• What is being asked
From the forum thread on PyTorch API settings for Relay quantization, list every keyword argument passed to FakeQuantize.with_args for weight in my_qconfig, along with its value.

• Source text
════════
[QUANTIZATION][PYTORCH] Suitable pytorch api setting for relay quantization

I’m going to use pytorch frontend to parse a pytorch model and quantize the model. However, It’s not clear for me, how should I set the pytorch quantization API to get same arithmetic results as Relay.

For example, if I set the QConfig API as below, and convert the model to a quantized one, will Relay output same results as the quantized pytorch model?

my_qconfig = QConfig(activation=FakeQuantize.with_args(observer=MovingAverageMinMaxObserver,
                                                            quant_min=0,
                                                            quant_max=255,
                                                            reduce_range=True),
                     weight=FakeQuantize.with_args(observer=MovingAveragePerChannelMinMaxObserver,
                                                               quant_min=0,
                                                               quant_max=255,
                                                               dtype=torch.quint8,
                                                               qscheme=torch.per_channel_symmetric,
                                                               reduce_range=False,
                                                               ch_axis=0))

I’m not sure what you are asking. Whatever qconfig you quantize your Torch model with, the converted Relay model is equivalent to the quantized Torch model.

But due to the difference in numerics, the raw floating point output between quantized torch models and converted Relay models can be slightly different. That’s why there are difference in accuracy shown in https://github.com/apache/incubator-tvm/pull/4977.

FYI this is the qconfig I’m using.

1 Like

Thanks a lot for your reply!
════════
• Data to examine
When Li₃Yb₃BiSb₂ (lithium ytterbium bismuth antimonide) [#189] is calculated with r2SCAN meta-GGA, the B_0 is 40 GPa.
When tetragonal AgO is calculated with DFT (PBE), the B_0 is 68 GPa.
We ran r2SCAN meta-GGA on Nb4Al4Si2C9 [P-3m1] and found that its B_0 is 232 GPa.
We ran r2SCAN meta-GGA on CaRh₂As₂ (calcium rhodium arsenide) [#139] and found that its B_0 is 105 GPa.
When intermetallic NbZn [#123] is calculated with r2SCAN meta-GGA, the B_0 is 157 GPa.
When Ca₃Os₂Ga₂Si₄ (calcium osmium gallium silicide) [#71] is calculated with r2SCAN meta-GGA, the B_0 is 92 GPa.
We ran r2SCAN+U on Pt₂CrO₆ (platinum chromium oxide) [#136] and found that its B_0 is 251 GPa.
We ran r2SCAN+rVV10 on RbTi₂O₃N [#2] and found that its B_0 is 88 GPa.
When CsNa₅O₃ (cesium sodium oxide) [#129] is calculated with DFT (PBE), the B_0 is 13 GPa.
When VReB (vanadium rhenium boride) [#63] is calculated with r2SCAN meta-GGA, the B_0 is 328 GPa.
When intermetallic Mg₃Pd₄Pt₂Cu₃ [#115] (spin polarization neglected) is calculated with r2SCAN meta-GGA, the B_0 is 147 GPa.
When Sc₅B₆C₆ [#162] is calculated with DFT (PBE), the B_0 is 212 GPa.
When ordered Na₀.₇₅Li₀.₂₅Br [#36] is calculated with DFT (PBE), the B_0 is 18 GPa.
We ran r2SCAN meta-GGA on SrHI [P4/nmm] and found that its B_0 is 16 GPa.
We ran r2SCAN meta-GGA on Zr₂BS MAX phase (spin polarization neglected) and found that its B_0 is 148 GPa.
We ran r2SCAN meta-GGA on GdScTiB₆ (gadolinium scandium titanium boride) [#183] and found that its B_0 is 198 GPa.
As measured, Ti (P6/mmm) has a bulk modulus of 111 GPa (polycrystal, resonant ultrasound). When Ti [P6/mmm] is calculated with r2SCAN meta-GGA, the B_0 is 119 GPa.
We ran r2SCAN+rVV10 on KNi₂Te₂ (potassium nickel telluride) [#139] and found that its B_0 is 41 GPa.
We ran r2SCAN meta-GGA on W2Co2SiP [Cmcm] and found that its B_0 is 305 GPa.
When Tl₂Hg₃S₄ (thallium mercury sulfide) [#5] is calculated with r2SCAN+rVV10, the B_0 is 21 GPa.
We ran r2SCAN meta-GGA on ZrW2 [P63/mmc] (no spin) and found that its B_0 is 221 GPa.
We ran r2SCAN meta-GGA on D022 Pd₃In and found that its B_0 is 161 GPa.
We ran r2SCAN+U on BeNiMnO₄ (beryllium nickel manganese oxide) [#62] and found that its B_0 is 213 GPa.
When Nb₂NH [#194] is calculated with r2SCAN meta-GGA, the B_0 is 259 GPa.
We ran r2SCAN meta-GGA on GdBi(PO₄)₂ [#119] and found that its B_0 is 136 GPa.
We ran r2SCAN meta-GGA on ThWOs2 [R-3m] and found that its B_0 is 225 GPa.
We ran r2SCAN meta-GGA on YBe₂Si₂ (yttrium beryllium silicide) [#139] (spin polarization neglected) and found that its B_0 is 102 GPa.
As measured, Na3P (hexagonal Na3As-type, P63/mmc) has a bulk modulus of 26.5 GPa (powder, 300 K, XRD pressure-volume data). We ran r2SCAN+rVV10 on Na₃P (sodium phosphide) [#225] and found that its B_0 is 31 GPa.
We ran r2SCAN meta-GGA on intermetallic Gd₂RhIr [#225] and found that its B_0 is 121 GPa.
When GdAu₆Si₂ (gadolinium gold silicide) [#123] is calculated with DFT (PBE), the B_0 is 114 GPa.
We ran r2SCAN meta-GGA on intermetallic Sc₃MgRu₂ [#123] and found that its B_0 is 85 GPa.
We ran r2SCAN meta-GGA on intermetallic Ni₂VGa [#225] and found that its B_0 is 206 GPa.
════════
• Answer for this exercise
- observer=MovingAveragePerChannelMinMaxObserver
- quant_min=0
- quant_max=255
- dtype=torch.quint8
- qscheme=torch.per_channel_symmetric
- reduce_range=False
- ch_axis=0